Monday, August 31, 2009

He is just not THAT into you:)

I am having this very funny feeling. Feeling which I have not had in the past two years, not as I remembered. How should I describe this? Infatuation? Crush? Definitely not in love, cause I'm absolutely not thinking clearly right now :) Things look so much better when your mind is covered with thick fog, but when it fades away, you started to think clearly and you realized that it was all just bullshit. Maybe, he is just not that into you, darling.
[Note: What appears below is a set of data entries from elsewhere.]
DFT results

When the band of the bend of SiH bonded to Cl and two Si (mixed with the wag of SiH2 bonded to two Si; the lower in wavenumber of 2 such; one mode per cell) at the reacting site before the step Cl* + H* → HCl(g) (with both atoms from the first of two neighbouring top atoms that aren't dimerised (SiH-Cl and SiH-H); each site atom also has an outer H) on Si(001)-2×1 with all other surface sites capped by H (computational cell 2.4 nm² in area) is calculated with GGA-PBEsol (remark: not checked against measurements; rough, from few k-points), the IIR per cell (in-plane, x + y) is 47 km/mol.
We ran rev-vdW-DF2 on the band of the Si-O stretch of O bonded to Hf and Si (mixed with the Hf-O stretch of O bonded to Hf and Si; one mode per cell) at the reacting site before the step Hf-O-H* + SiCl4 → Hf-O-SiCl3* + HCl (earlier: HfCl4 binds at O-H and loses Cl as HCl, then H2O replaces the grafted group's Cl with OH, releasing HCl (three times)) on low-cristobalite SiO2(101) (single-silanol coverage: 4.9 nm⁻²) (computational cell 1.6 nm² in area) (remark: not checked against measurements) and found that its surface-normal component of the infrared intensity per cell is 360 km/mol.
When the band of the Ge-H stretch of GeH bonded to three Ge (one mode per cell) at the reacting site after the step Si2H6(g) → Si2H5* + H* (at neighbouring atoms of two dimers in one row (bare Ge and bare Ge)) on clean Ge(001)-(2×1) surface (computational cell 2.6 nm² in area) is calculated with GGA-PBEsol (remark: not checked against measurements; the product may have lower forms; rough, from few k-points), the IIR per cell (in-plane, x + y) is 94 km/mol.
When the band of the twist of NH2 bonded to two Si (mixed with the Mo-N stretch of N bonded to Mo and Si; one mode per cell) at the reacting site before the step N-MoF5* + NH3 → N-MoF4(NH2)* + HF (earlier: MoF6 binds at N-H and loses F as HF; one surface proton had also moved) on β-Si3N4(0001) with 6.0 NH2 and 6.0 NH per nm² (1.5 nm² cell) is calculated with rev-vdW-DF2 (remark: not checked against measurements), the surface-normal component of the infrared intensity per cell is 13 km/mol.
When the band of the bend of OH bonded to two Hf (mixed with the Hf-O stretch of OH bonded to two Hf; the 3rd highest in wavenumber of 3 such; one mode per cell) at the reacting site before the step O-HfCl3* + H2O → O-HfCl2(OH)* + HCl (earlier: HfCl4 binds at O-H and loses Cl as HCl) on (-111) facet of monoclinic HfO2 hydroxylated to 2.3 terminal and 2.3 bridging OH sites per nm² (computational cell 1.3 nm² in area) is calculated with rev-vdW-DF2 (remark: not checked against measurements), the surface-normal component of the infrared intensity per cell is 16 km/mol.
When the band of the wag of H bonded to two Ga (one mode per cell) at the reacting site after the step H2O(g) → OH* + H* (at an adatom and the nearest rest atom (bare Ga and bare Ga)) on clean GaN(0001)-2×2 with Ga adatoms (1.0 nm² cell) is calculated with rev-vdW-DF2 (remark: not checked against measurements; the product may have lower forms), the surface-normal component of the infrared intensity per cell is 0.0 km/mol.
We ran GGA-PBEsol on the band of the bend of NH bonded to three Al (the higher in wavenumber of 2 such; one mode per cell) at the reacting site after the step N-H* + MoO2Cl2 → N-MoO2Cl* + HCl on AlN(10-10) fully covered with Al–NH2 and N–H groups (one adsorbate per top-layer Al or N) (computational cell 0.9 nm² in area) (remark: not checked against measurements; the product may have lower forms) and found that its surface-normal component of the infrared intensity per cell is 0.2 km/mol.
When the band of the O-Si stretch of SiH3 bonded to O (mixed with the antisymmetric deformation of SiH3 bonded to O; skeletal bend at Al bonded to six O; one mode per cell) at the reacting site after the step O-H* + SiH3(NSi2H6) → O-SiH3* + disilazane on (0001)-oriented α-Al2O3 with a hydroxylated surface (15.3 bridging OH sites/nm²) (computational cell 1.4 nm² in area) is calculated with GGA-PBEsol (remark: not checked against measurements; the product may have lower forms), the surface-normal component of the infrared intensity per cell is 79 km/mol.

{"formula": "triclinic Ti₄CoNi₃", "sg": "P1̄, #2", "case": "P1̄ ordering, 38% unlike pairs", "xc": "r2SCAN+rVV10", "near-Fermi-level density of states (DOS, window half-width ≈ 0.4 eV) [states/eV per atom]": 0.716, "E − E(Cm order, 50% unlike pairs) [meV per atom]": -2.253}
{"formula": "tetragonal Fe₂CoNi", "sg": "I4/mmm, #139", "xc": "PBEsol", "orbital moment of the most magnetic element [μ_B]": 0.051}
{"formula": "triclinic Tl₂GeSe₃", "sg": "P1̄, #2", "case": "under biaxial strain of +0.75% in the (001) plane", "xc": "r²SCAN", "distance from Ge to its farthest first-shell neighbor [Å]": 2.419, "strain along the (001) plane normal [%]": -0.526}
{"formula": "trigonal PbSb₂O₆", "sg": "P3̄1m, #162", "case": "+0.75% uniaxial deformation along [11̄00]", "xc": "PBEsol", "frequency of the lowest Γ-point optical mode (negative values denote imaginary frequencies) [cm⁻¹]": 74.78, "one-third of the trace of the high-frequency dielectric tensor": 4.530, "polarization-averaged long-wavelength refractive index": 2.128, "experimental value": "unstrained PbSb2O6 (P-31m): refractive index 2.092 (at 589 nm, in the basal plane, immersion in Cargille liquids)"}
{"formula": "cubic Lu₃SnC", "sg": "Pm3̄m, #221", "xc": "LDA", "volume per atom [Å^3/atom]": 20}
{"formula": "orthorhombic MnAu₅", "sg": "Amm2, #38", "xc": "HSE06", "remark": "not the ground state", "near-Fermi-level density of states (DOS, window half-width ≈ 0.2 eV) [states/eV per atom]": 0.269, "spin polarization near the Fermi level [%]": -6.34, "max. atomic spin moment ms [μ_B]": 4.519}
{"formula": "monoclinic Co₃AuNi₄", "sg": "Cm, #8", "xc": "r²SCAN", "near-Fermi-level density of states (DOS, window half-width ≈ 0.2 eV) [states/eV per atom]": 0.905, "spin polarization near the Fermi level [%]": -70.00, "max. atomic spin moment ms [μ_B]": 2.025}
{"formula": "Mn2Fe3Pd2Ni3", "sg": "P4/mmm", "xc": "HISS", "net magnetization [μB/atom]": 2.0}
{"formula": "tetragonal U₂RuGa₈", "sg": "P4/mmm, #123", "case": "+0.8% uniaxial deformation along [001]", "xc": "PBEsol", "remark": "not the ground state", "volume per atom [Å^3/atom]": 18, "experimental value": "unstrained U2RuGa8 (P4/mmm): volume 18.53 Å³/atom (diffraction)"}
{"formula": "monoclinic Ag₅Se₂Cl", "sg": "C2/m, #12", "case": "under biaxial strain of +2.4% in the (001) plane", "xc": "PBEsol", "remark": "doubtful: it relaxed to a cell whose proportions differ from the given one's by over 8%", "average electron effective mass [m_0]": 0.21}
{"formula": "tetragonal TaPt₇", "sg": "I4/mmm, #139", "xc": "GFN1-xTB (tight binding)", "single-crystal elastic constant C44 [GPa]": 20.34, "Voigt-Reuss-Hill Poisson ratio ν_VRH": 0.434, "aggregate compressional wave velocity VP [km s⁻¹]": 3.512, "polycrystalline transverse sound velocity [km s⁻¹]": 1.200, "Debye characteristic temperature from elastic data [K]": 159.1}
{"formula": "tetragonal Sr₂ZrPt₃Sb₄", "sg": "P4̄m2, #115", "case": "+2.4% (001) biaxial strain, out-of-plane dimension fixed", "xc": "r2SCAN+rVV10", "near-Fermi-level density of states (DOS, window half-width ≈ 0.2 eV) [states/eV per atom]": 0.426}
{"formula": "orthorhombic Al₆N₃P₂As", "sg": "Pmm2, #25", "xc": "PBEsol", "E_form [eV atom⁻¹]": -0.5}
{"formula": "orthorhombic BaPd₃O₄", "sg": "Cmmm, #65", "xc": "PBEsol", "volume per atom [Å^3/atom]": 16}
{"formula": "tetragonal AgAl₃Bi₂Se₂", "sg": "P4̄m2, #115", "case": "under 2 GPa pressure", "xc": "LDA", "calculated energy gap [eV]": 0.0}
{"formula": "rhombohedral Sc₂O₃", "sg": "R3̄c, #167", "xc": "HSE06", "E_form [eV atom⁻¹]": -3.7, "experimental value": "Sc2O3 (Ia-3): formation enthalpy -1908 kJ/mol (298 K, Kubaschewski thermochemical tables)"}
{"formula": "trigonal ordered Hf₀.₅Zr₀.₅SiC₂", "sg": "P3m1, #156", "case": "under biaxial strain of +3% in the (0001) plane", "xc": "PBEsol", "calculated min. direct gap [eV]": 1.045}
{"formula": "tetragonal Cs₂TaOCl₅", "sg": "I4mm, #107", "xc": "evGW0@PBEsol", "calculated energy gap [eV]": 6.1}
{"formula": "rhombohedral Cd₆S₅Te", "sg": "R3, #146", "case": "under 1.5 GPa pressure", "xc": "HSE06", "volumetric change [%]": -2.562}
{"formula": "Cd4Zn2S3Te3", "sg": "Cm", "xc": "HSE06", "a-axis length [Å]": 22.78, "unit cell dimension b [Å]": 4.254, "unit cell dimension c [Å]": 6.926, "density ρ [g/cm³]": 5.243, "⟨dNN⟩ [Å]": 2.545, "∠(a, c) of the conventional cell [degrees]": 90.12}
{"formula": "orthorhombic Ge₇C", "sg": "Pmm2, #25", "xc": "MS0", "remark": "doubtful: the cell isn't fully relaxed", "near-Fermi-level density of states (DOS, window half-width ≈ 0.2 eV) [states/eV per atom]": 0.036}
{"formula": "rhombohedral Pb₃CdTe₄", "sg": "R3̄m, #166", "case": "under biaxial strain of -1.2% in the (0001) plane", "xc": "HSE12+SOC", "calculated min. direct gap [eV]": 0.581}
{"formula": "monoclinic C₁₆H₁₁BrO", "sg": "P2₁/c, #14", "case": "under 1 GPa pressure", "xc": "r2SCAN+D3(BJ)", "volume per atom [Å^3/atom]": 10, "experimental value": "C16H11BrO (P21/c) at ambient pressure: volume 10.64 Å³/atom (153 K, diffraction)"}
{"formula": "orthorhombic CaMn₂O₃", "sg": "Immm, #71", "xc": "PET-OMat-S (machine-learned potential)", "Debye characteristic temperature from elastic data [K]": 550.7}
{"formula": "hexagonal ordered CaZnGe₀.₅Sn₀.₅", "sg": "P6̄m2, #187", "xc": "SG4", "volume per atom [Å^3/atom]": 22}
{"formula": "trigonal RuTi₂O₆", "sg": "P312, #149", "xc": "PBEsol", "volume per atom [Å^3/atom]": 10}
{"formula": "trigonal Pb₃Nb₂TiO₉", "sg": "P3̄m1, #164", "xc": "HISS", "near-Fermi-level density of states (DOS, window half-width ≈ 0.4 eV) [states/eV per atom]": 0.262}
{"formula": "tetragonal Mg₃Au₄Al", "sg": "I4/mmm, #139", "xc": "LDA", "E_form [eV atom⁻¹]": -0.6}
{"formula": "trigonal Au₃Ga₂", "sg": "P3̄m1, #164", "xc": "HSE06", "near-Fermi-level density of states (DOS, window half-width ≈ 0.2 eV) [states/eV per atom]": 0.234}
{"formula": "Pb2Mn2STe3", "sg": "C2/m", "xc": "LDA", "remark": "not the ground state", "max. atomic spin moment ms [μ_B]": 4.489}
{"formula": "ZrPt4Au4", "sg": "I4/mmm", "xc": "LDA", "remark": "doubtful: it includes the strain energy of another functional's geometry", "E_form [eV atom⁻¹]": -0.3}
{"formula": "trigonal Eu₂CuH₆", "sg": "P3̄m1, #164", "xc": "PBEsol", "E_form [eV atom⁻¹]": -0.5}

Let me see why is this happening. Well, first of all I have not really met a guy for the past two years. Yes, I got one Indian guy who wrote me a poem, but I managed to keep my mind really clear about that. I am glad that I did not have that let's-give-it-a-try attitude, which I had years ago and brought me tons of problems. Or maybe because nobody have told me so many sweet sweet things in the past two years, getting sugar high is never a good thing. You know guys' mouth can't be trusted, although he told you that he is just "truthfully spitting the facts." Or maybe it's because I have not felt so comfortable around someone in a really long time. Perhaps the last time I felt that way was during that bus trip from Cameron down to Ipoh when I was sleeping on Suk's shoulder. Or maybe it was because the smell of the car, smells just like my perfume. Smells good makes you feel good~ Or maybe because he is just like me, have low "laughing point" (a direct translation from chinese) which means you laugh on all shits. So you think he is funny, and he thinks you are funny, the next moment you say you guys are having a good time. Or maybe it's just because he has a nice name which makes it easier for you to keep in mind. Whatever it is, all reasons are not applicable right now.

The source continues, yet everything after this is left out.